To make things worse, the power was out on one side of my building today, the one with all the servers and network hardware in it. I deliberately parked on that side so I could take the elevators up (the ones on the other side of the building, ours caught fire, see previous entries), and lo and behold, they don't work. Neither did the electronic lock on the door. So I walk up the stairs with my balance all screwed up and my head all cloudy, and meet up with the deskside techs. They take me back down to the server room, saying all the servers are down. Of course, that door is badge-controlled as well, and we can't open it either. While we're standing there, the power comes back up, and I badge my way in.

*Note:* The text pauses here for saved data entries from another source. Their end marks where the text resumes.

Estimated by a model fitted to DFT

estimated r2SCAN+rVV10 gives WC(10-11) [P-6m2] on a Ca<sub>2</sub>Ge(001) [Pnma] substrate (remark: this method failed a lab check: work of separation) an ideal work of separation (W<sub>sep</sub>) of 2.09 J/m².

estimated r2SCAN+rVV10 gives Bi(0001) on Si2N2O(010) (sinoite structure) (remark: this method failed its lab check) a separation work of 0.43 J/m².

estimated r2SCAN+rVV10 gives W<sub>5</sub>Si<sub>3</sub>(110) [I4/mcm] on a FeCo(110) [Pm-3m] substrate an ideal work of separation (W<sub>sep</sub>) of 4.53 J/m².

estimated r2SCAN+rVV10 gives NaI(110) [Fm-3m] on a CaBr<sub>2</sub>(100) [Pnnm] substrate an ideal work of separation (W<sub>sep</sub>) of 0.36 J/m².

estimated r2SCAN+rVV10 gives Ni(111) on LaPO4(001) (monazite structure) (remark: this method failed a lab check: a work of adhesion's change between two substrates) a separation work of 0.94 J/m².

estimated r2SCAN+rVV10 gives F-43m GaP(110) on P63/mmc TlInS2(10-12) an ideal work of separation (W<sub>sep</sub>) of 0.84 J/m².

estimated r2SCAN+rVV10 predicts that NbB(001) [Cmcm] on an YCu<sub>5</sub>(11-21) [P6/mmm] substrate has an ideal work of separation (W<sub>sep</sub>) of 3.66 J/m².

estimated r2SCAN+rVV10 predicts that YPtSb(110) [F-43m] on a BeF<sub>2</sub>(01-11) [P3<sub>1</sub>21] substrate has an ideal work of separation (W<sub>sep</sub>) of 1.05 J/m².

estimated r2SCAN+rVV10 gives Cmcm ScSi(111) on Fm-3m Ir(111) an ideal work of separation (W<sub>sep</sub>) of 4.43 J/m².

estimated r2SCAN+rVV10 predicts that a film of Sr(111) on TiB(210) (remark: this method has passed no lab check, and failed one on pairs that react) has a separation work of 1.79 J/m².

estimated r2SCAN+rVV10 gives LaCd(100) [Pm-3m] on a TiGa<sub>3</sub>(112) [I4/mmm] substrate an ideal work of separation (W<sub>sep</sub>) of 2.36 J/m².

estimated r2SCAN+rVV10 gives FePt(001) [P4/mmm] on a Cu<sub>2</sub>CdGeTe<sub>4</sub>(103) [I-42m] substrate (remark: this method failed a lab check: work of separation) an ideal work of separation (W<sub>sep</sub>) of 2.52 J/m².

estimated r2SCAN+rVV10 gives W<sub>2</sub>B(001) [I4/mcm] on a PrN(100) [Fm-3m] substrate (remark: this method failed a lab check: work of separation) an ideal work of separation (W<sub>sep</sub>) of 3.06 J/m².

estimated r2SCAN+rVV10 predicts that MnAl(001) [P4/mmm] on a Li<sub>3</sub>NbO<sub>4</sub>(100) [I-43m] substrate (remark: this method failed a lab check: work of separation) has an ideal work of separation (W<sub>sep</sub>) of 1.33 J/m².

estimated r2SCAN+rVV10 predicts that Pt(111) [Fm-3m] on an AgGaSe<sub>2</sub>(110) [I-42d] substrate (remark: this method failed a lab check: work of separation) has an ideal work of separation (W<sub>sep</sub>) of 1.72 J/m².

estimated r2SCAN+rVV10 gives MoO<sub>2</sub>(010) [P2<sub>1</sub>/c] on a HfIr<sub>3</sub>(110) [Pm-3m] substrate an ideal work of separation (W<sub>sep</sub>) of 2.44 J/m².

None of the servers would come back up, everything was plugged in to a building UPS, which hadn't kicked back in yet. There's signs on the front of the thing that say "don't touch, call the building engineer", so the deskside guys call up and ask him to get the building UPS working. He comes by after a while, flips some switches in another room, and the whole platform spins up and comes back to life. Surprisingly, everything was fine once the routers came back up, no dead drives, no SAN init failures.
Or so I thought. The NAS server is not mine, it's administrated directly by a dedicated third-level group, so I didn't check up on it. I called them to let them know they could bring it back up, and they said that they ran a "health test" which worked. Too bad they use Kerberos to authenticate with the domain controller, and their NTP settings were wrong. Kerberos was using timed-out keys to try to auth users, so nothing worked but security that was local to the server (IE the third level guys' admin IDs), so they didn't think anything was wrong. I had to call them once I heard about it, they did at least manage to fix it eventually. Why, oh why didn't I just skip today, too?